Achievement
- The authors collaborated with TAU (SciDAC research institute) to profile and analyze DCA++ code.
- Optimizations to the code was made based on the performance bottlenecks identified by TAU.
- For this highlight, we observe a 15x speed up over the old code, and upto 47x improvement in the GPU utilization of the code on Summit.
- For full scale production run, we observe about 120x speedup over the old code on all 4600 nodes on Summit
Significance and Impact
Collaborating via the RAPIDS Institute, a joint research team from ORNL and the University of Oregon has harnessed TAU’s performance feedback to assist the DCA++ team in exploiting the GPUs on ORNL’s Summit supercomputer. Specifically, TAU has enabled DCA++ developers to improve the code’s performance on the Summit system and increase GPU utilization.
Research Details
- TAU provides insight in tuning DCA++ execution parameters (e.g. Monte Carlo walkers/accumulators) to run efficiently on Summit and Titan.

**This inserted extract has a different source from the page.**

[2.513812, 1.5115, 3.360239], [5.025596, 0.0, 3.565968], [12.359351, 1.5115, 3.565968], [14.745509, 0.0, 3.579683], [7.411754, 1.5115, 3.579683], [5.006996, 0.0, 0.027431], [12.340751, 1.5115, 0.027431], [13.000844, 0.0, 4.544323], [5.667089, 1.5115, 4.544323], [14.633462, 0.0, 1.760125], [7.299706, 1.5115, 1.760125], [3.374378, 0.0, 2.811629], [10.708134, 1.5115, 2.811629]]}, "structure_after_relaxing_A": {"symbols": ["O", "O", "O", "O", "O", "O", "O", "O", "O", "O", "O", "O", "Al", "Al", "Al", "Al", "Ga", "Ga", "Ga", "Ga"], "cell": [[14.667511, 0.0, 0.0], [0.0, 3.023, 0.0], [3.435719, 0.0, 4.562128]], "positions": [[3.306343, -0.0, 0.970176], [10.640098, 1.5115, 0.970176], [12.993099, -0.0, 0.953785], [5.659343, 1.5115, 0.953785], [8.232356, -0.0, 1.167395], [15.566112, 1.5115, 1.167395], [9.870874, -0.0, 3.394734], [2.537118, 1.5115, 3.394734], [5.110132, 0.0, 3.608343], [12.443887, 1.5115, 3.608343], [14.796887, 0.0, 3.591952], [7.463132, 1.5115, 3.591952], [4.98581, 0.0, 0.01459], [12.319565, 1.5115, 0.01459], [13.117421, -0.0, 4.547538], [5.783665, 1.5115, 4.547538], [14.66519, -0.0, 1.722855], [7.331434, 1.5115, 1.722855], [3.43804, -0.0, 2.839273], [10.771796, 1.5115, 2.839273]]}}, {"material": "β-Al₀.₂₅Ga₁.₇₅O₃", "is_an_ordered_model_of_an_alloy": true, "strains_along_the_cell_vectors_in_the_plane_percent": [0.0, 0.0], "principal_strains_in_the_plane_percent": [0.0, 0.0], "strain_along_the_growth_percent": -0.02, "mean_bonds_A": {"Al–O": 1.944, "Ga–O": 1.994, "Ga–O in tetrahedra": 1.844}, "electronic_permittivity_r2scan": 3.66, "share_of_exact_exchange": 0.273, "orbitals_of_the_edges_r2scan": {"valence": {"O 2p": 0.985, "Ga 4p": 0.006, "Ga 3d": 0.006}, "conduction": {"O 2s": 0.314, "O 2p": 0.026, "Al 3s": 0.04, "Ga 4s": 0.607, "Ga 4p": 0.013}}, "gap_eV": {"r²SCAN": 3.2, "HSE06": 4.341, "dielectric-dependent hybrid": 5.305, "that hybrid with spin–orbit coupling": 5.306}, "structure_before_relaxing_A": {"symbols": ["O", "O", "O", "O", "O", "O", "O", "O", "O", "O", "O", "O", "Al", "Ga", "Ga", "Ga", "Ga", "Ga", "Ga", "Ga"], "cell": [[14.667511, 0.0, 0.0], [0.0, 3.023, 0.0], [3.412467, 0.0, 4.671327]], "positions": [[3.277985, 0.0, 1.013678], [10.61174, 1.5115, 1.013678], [12.998115, 0.0, 1.027692], [5.664359, 1.5115, 1.027692], [8.179389, 0.0, 1.237902], [15.513145, 1.5115, 1.237902], [9.900589, 0.0, 3.433425], [2.566833, 1.5115, 3.433425], [5.081864, 0.0, 3.643635], [12.415619, 1.5115, 3.643635], [14.801993, 0.0, 3.657649], [7.468238, 1.5115, 3.657649], [5.007429, 0.0, 0.028028], [12.341184, 1.5115, 0.028028], [13.07255, 0.0, 4.643299], [5.738794, 1.5115, 4.643299], [14.661235, 0.0, 1.798461], [7.327479, 1.5115, 1.798461], [3.418743, 0.0, 2.872866], [10.752499, 1.5115, 2.872866]]}, "structure_after_relaxing_A": {"symbols": ["O", "O", "O", "O", "O", "O", "O", "O", "O", "O", "O", "O", "Al", "Ga", "Ga", "Ga", "Ga", "Ga", "Ga", "Ga"], "cell": [[14.667511, 0.0, 0.0], [0.0, 3.023, 0.0], [3.418365, 0.0, 4.670332]], "positions": [[3.348426, 0.0, 0.992614], [10.602073, 1.5115, 1.027142], [13.016081, 0.0, 1.026206], [5.652694, 1.5115, 0.965812], [8.155614, -0.0, 1.240711], [15.542007, 1.5115, 1.22541], [9.848646, -0.0, 3.478778], [2.58586, 1.5115, 3.43336], [5.116913, 0.0, 3.625175], [12.385878, 1.5115, 3.645268], [14.798627, 0.0, 3.661733], [7.510431, 1.5115, 3.672366], [5.010356, -0.0, 0.008411], [12.346613, 1.5115, 0.019455], [13.047528, -0.0, 4.664963], [5.772477, 1.5115, 4.653606], [14.671639, 0.0, 1.803417], [7.281745, 1.5115, 1.811604], [3.452459, 0.0, 2.855527], [10.712692, 1.5115, 2.891764]]}}], "superlattice": {"thicknesses_A": {"β-Al₀.₂₅Ga₁.₇₅O₃": 14.0, "β-AlGaO₃": 13.7}, "atoms_held": [1, 4, 7, 10, 13, 16, 19, 22, 25, 28, 31, 34, 37, 40, 43, 46, 49, 52, 55, 58, 61, 64, 67, 70, 73, 76, 79, 82, 85, 88, 91, 94, 97, 100, 103, 106, 109, 112, 115, 118], "structure_before_relaxing_A": {"symbols": ["O", "O", "O", "O", "O", "O", "O", "O", "O", "O", "O", "O", "O", "O", "O", "O", "O", "O", "O", "O", "O", "O", "O", "O", "O", "O", "O", "O", "O", "O", "O", "O", "O", "O", "O", "O", "Al", "Al", "Al", "Ga", "Ga", "Ga", "Ga", "Ga", "Ga", "Ga", "Ga", "Ga", "Ga", "Ga", "Ga", "Ga", "Ga", "Ga", "Ga", "Ga", "Ga", "Ga", "Ga", "Ga", "O", "O", "O", "O", "O", "O", "O", "O", "O", "O", "O", "O", "O", "O", "O", "O", "O", "O", "O", "O", "O", "O", "O", "O", "O", "O", "O", "O", "O", "O", "O", "O", "O", "O", "O", "O", "Al", "Al", "Al", "Al", "Al", "Al", "Al", "Al", "Al", "Al", "Al", "Al", "Ga", "Ga", "Ga", "Ga", "Ga", "Ga", "Ga", "Ga", "Ga", "Ga", "Ga", "Ga"], "cell": [[14.667511, 0.0, 0.0], [0.0, 3.023, 0.0], [5.894741, 0.0, 27.69738]], "positions": [[3.348426, 0.0, 0.992614], [6.766791, 0.0, 5.662946], [10.185156, 0.0, 10.333278], [10.602073, 1.5115, 1.027142], [14.020438, 1.5115, 5.697474], [2.771292, 1.5115, 10.367806], [13.016081, 0.0, 1.026206], [1.766935, 0.0, 5.696538], [5.1853, 0.0, 10.36687], [5.652694, 1.5115, 0.965812], [9.071059, 1.5115, 5.636144], [12.489424, 1.5115, 10.306476], [8.155614, 0.0, 1.240711], [11.573979, 0.0, 5.911043], [14.992344, 0.0, 10.581375], [0.874496, 1.5115, 1.22541], [4.292861, 1.5115, 5.895742], [7.711226, 1.5115, 10.566074], [9.848646, 0.0, 3.478778], [13.267011, 0.0, 8.14911], [16.685376, 0.0, 12.819442], [2.58586, 1.5115, 3.43336], [6.004225, 1.5115, 8.103692], [9.42259, 1.5115, 12.774024], [5.116913, 0.0, 3.625175], [8.535278, 0.0, 8.295507], [11.953643, 0.0, 12.965839], [12.385878, 1.5115, 3.645268], [15.804243, 1.5115, 8.3156], [4.555097, 1.5115, 12.985932], [14.798627, 0.0, 3.661733], [3.549481, 0.0, 8.332065], [6.967846, 0.0, 13.002397], [7.510431, 1.5115, 3.672366], [10.928796, 1.5115, 8.342698], [14.347161, 1.5115, 13.01303], [5.010356, 0.0, 0.008411], [8.428721, 0.0, 4.678743], [11.847086, 0.0, 9.349075], [12.346613, 1.5115, 0.019455], [1.097467, 1.5115, 4.689787], [4.515832, 1.5115, 9.360119], [13.047528, 0.0, 4.664963], [16.465893, 0.0, 9.335295], [5.216747, 0.0, 14.005627], [5.772477, 1.5115, 4.653606], [9.190842, 1.5115, 9.323938], [12.609207, 1.5115, 13.99427], [14.671639, 0.0, 1.803417], [3.422493, 0.0, 6.473749], [6.840858, 0.0, 11.144081], [7.281745, 1.5115, 1.811604], [10.70011, 1.5115, 6.481936], [14.118475, 1.5115, 11.152268], [3.452459, 0.0, 2.855527], [6.870824, 0.0, 7.525859], [10.289189, 0.0, 12.196191], [10.712692, 1.5115, 2.891764], [14.131057, 1.5115, 7.562096], [2.881911, 1.5115, 12.232428], [13.561438, 0.0, 14.981172], [16.997157, 0.0, 19.5433], [5.765365, 0.0, 24.105428], [6.227682, 1.5115, 14.981172], [9.663401, 1.5115, 19.5433], [13.09912, 1.5115, 24.105428], [8.580683, 0.0, 14.964781], [12.016402, 0.0, 19.526909], [15.452121, 0.0, 24.089037], [15.914438, 1.5115, 14.964781], [4.682646, 1.5115, 19.526909], [8.118365, 1.5115, 24.089037], [3.81994, 0.0, 15.178391], [7.255659, 0.0, 19.740519], [10.691378, 0.0, 24.302647], [11.153696, 1.5115, 15.178391], [14.589415, 1.5115, 19.740519], [18.025134, 1.5115, 24.302647], [5.458458, 0.0, 17.40573], [8.894177, 0.0, 21.967858], [12.329896, 0.0, 26.529986], [12.792213, 1.5115, 17.40573], [16.227932, 1.5115, 21.967858], [19.663651, 1.5115, 26.529986], [15.365227, 0.0, 17.619339], [18.800946, 0.0, 22.181467], [7.569154, 0.0, 26.743595], [8.031471, 1.5115, 17.619339], [11.46719, 1.5115, 22.181467], [14.902909, 1.5115, 26.743595], [10.384471, 0.0, 17.602948], [13.82019, 0.0, 22.165076], [17.255909, 0.0, 26.727204], [17.718227, 1.5115, 17.602948], [6.486435, 1.5115, 22.165076], [9.922154, 1.5115, 26.727204], [15.240905, 0.0, 14.025586], [4.009113, 0.0, 18.587714], [7.444832, 0.0, 23.149842], [7.907149, 1.5115, 14.025586], [11.342868, 1.5115, 18.587714], [14.778587, 1.5115, 23.149842], [8.705005, 0.0, 18.558534], [12.140724, 0.0, 23.120662], [15.576443, 0.0, 27.68279], [16.03876, 1.5115, 18.558534], [19.474479, 1.5115, 23.120662], [8.242687, 1.5115, 27.68279], [10.252774, 0.0, 15.733851], [13.688493, 0.0, 20.295979], [17.124212, 0.0, 24.858107], [17.586529, 1.5115, 15.733851], [6.354737, 1.5115, 20.295979], [9.790456, 1.5115, 24.858107], [13.693135, 0.0, 16.850269], [17.128854, 0.0, 21.412397], [5.897062, 0.0, 25.974525], [6.35938, 1.5115, 16.850269], [9.795099, 1.5115, 21.412397], [13.230818, 1.5115, 25.974525]]}, "structure_after_relaxing_A": {"symbols": ["O", "O", "O", "O", "O", "O", "O", "O", "O", "O", "O", "O", "O", "O", "O", "O", "O", "O", "O", "O", "O", "O", "O", "O", "O", "O", "O", "O", "O", "O", "O", "O", "O", "O", "O", "O", "Al", "Al", "Al", "Ga", "Ga", "Ga", "Ga", "Ga", "Ga", "Ga", "Ga", "Ga", "Ga", "Ga", "Ga", "Ga", "Ga", "Ga", "Ga", "Ga", "Ga", "Ga", "Ga", "Ga", "O", "O", "O", "O", "O", "O", "O", "O", "O", "O", "O", "O", "O", "O", "O", "O", "O", "O", "O", "O", "O", "O", "O", "O", "O", "O", "O", "O", "O", "O", "O", "O", "O", "O", "O", "O", "Al", "Al", "Al", "Al", "Al", "Al", "Al", "Al", "Al", "Al", "Al", "Al", "Ga", "Ga", "Ga", "Ga", "Ga", "Ga", "Ga", "Ga", "Ga", "Ga", "Ga", "Ga"], "cell": [[14.667511, 0.0, 0.0], [0.0, 3.023, 0.0], [5.894741, 0.0, 27.69738]], "positions": [[3.313727, -0.0, 0.990375], [6.766791, 0.0, 5.662946], [10.178422, 0.0, 10.34061], [10.560389, 1.5115, 1.029795], [14.020438, 1.5115, 5.697474], [2.773411, 1.5115, 10.363122], [13.018058, 0.0, 1.050341], [1.766935, 0.0, 5.696538], [5.185384, -0.0, 10.365877], [5.656362, 1.5115, 0.986279], [9.071059, 1.5115, 5.636144], [12.48668, 1.5115, 10.300115], [8.197168, 0.0, 1.215511], [11.573979,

- Researchers developed ideas to visualize massive amounts of GPU performance data in a scalable way.
- TAU facilitates the porting and testing of DCA++ on Summit by integrating DCA into a continuous integration performance system.
Overview
- DCA++, an ORNL-developed code to simulate correlated quantum materials.
- Researchers develop optimized algorithm and parallelization strategies for the implementation of new science capabilities in DCA++ using the performance and visualization tool, TAU (Tuning and Analysis Utilities).
- TAU is a scalable and portable profiling and tracing toolkit for the analysis of parallel programs developed under SciDAC’sRAPIDS Institute.